EXERCISE PASSAGE:
= Beginning of Section =

I am trying to use asymmetric encryption to encrypt firmware. The bootloader will decrypt and update the flash. This is on a embedded device with 32 bit CPU executing at 60MHz.
I want to use ECC due to its varies advantages. I am new to encryption and my understanding os ECC as implemented in ECIES is to use ECC for the key generation and use AES for actual data encryption. Due to code and ram size, I cannot support multiple encryption algorithms.
Is there a implementation of ECC that can be used just like AES. All I am looking for is to use a "Private key" to encrypt firmware and the bootloader uses "Public Key" to decrypt it.
Thanks.
I'm not sure that you completely understand what ECIES consists of:
http://en.wikipedia.org/wiki/Integrated_Encryption_Scheme
That's quite a bit of work, and it requires a whole lot of primitives, including at least one symmetric primitive, it seems to me. That might as well be AES.
Let's start from the last sentence of the question:
All I am looking for is to use a "Private key" to encrypt firmware and the bootloader uses "Public Key" to decrypt it.
There's some confusion in terminology here. Private keys are used to decrypt (or sign) and public keys are used to encrypt (or verify). If I understand correctly, what you want is for the bootloader to verify a signature on the firmware so that only a firmware that was properly signed by yourself will be accepted by the bootloader.
There are various asymmetric signature schemes which can be used for this purpose, including some which are based on eliptic curve cryptography. For example you could use the OpenSSL implementation of ECDSA (see http://www.openssl.org/docs/crypto/ecdsa.html).
I'm afraid there's not enough information in the question to properly choose the best signature scheme (and possibly an encryption scheme as well if there is a need to keep the firmware secret). In any case, good cryptography is not enough to make a system secure and other considerations such as secure implementation are no less important.

= End of Section =

WORK TO COMPLETE: According to the firmware encryption text, at what speed does the embedded device's 32 bit CPU execute?

EXTRACTED ENTRIES:
= Beginning of Section =

Relaxed surfaces of OsZr2Pd2Cd2 (I4/mmm)

Miller indices refer to the conventional cell with roughly a = 3.3 Å, c = 23.6 Å. A slab's termination, or an adsorbate's site, needn't be the most stable one. Unless it was free, the lattice is the bulk crystal's, which may come from another functional.

A (001) slab (2 Cd, 1 Os, 2 Pd and 2 Zr atoms), relaxed in RPBE:
7
Lattice="3.3014 0 0 0 3.3014 0 0 0 25.1639" pbc="T T F"
Cd 0 0 7.506
Pd 1.651 1.651 9.226
Zr 0 0 10.937
Os 1.651 1.651 12.582
Zr 0 0 14.227
Pd 1.651 1.651 15.938
Cd 0 0 17.658

A (001) slab with CO added as an adsorbate (1 C, 8 Cd, 1 O, 4 Os, 8 Pd and 8 Zr atoms), relaxed in RPBE with the first 16 atoms held:
30
Lattice="6.6027 0 0 0 6.6027 0 0 0 25.1639" pbc="T T F"
Cd 0 0 6.256
Cd 3.301 0 6.256
Cd 0 3.301 6.256
Cd 3.301 3.301 6.256
Pd 1.651 1.651 7.976
Pd 4.952 1.651 7.976
Pd 1.651 4.952 7.976
Pd 4.952 4.952 7.976
Zr 0 0 9.687
Zr 3.301 0 9.687
Zr 0 3.301 9.687
Zr 3.301 3.301 9.687
Os 1.651 1.651 11.332
Os 4.952 1.651 11.332
Os 1.651 4.952 11.332
Os 4.952 4.952 11.332
Zr 0 0 12.972
Zr 3.301 0 12.972
Zr 0 3.301 12.972
Zr 3.301 3.301 12.972
Pd 1.651 1.651 14.692
Pd 4.952 1.65 14.692
Pd 1.65 4.952 14.692
Pd 4.952 4.952 14.691
Cd 0 0 16.41
Cd 3.301 0 16.41
Cd 0 3.301 16.41
Cd 3.302 3.301 16.41
C 6.28 6.407 20.994
O 0.534 0.239 21.609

= End of Section =

TASK OUTPUT: 60MHz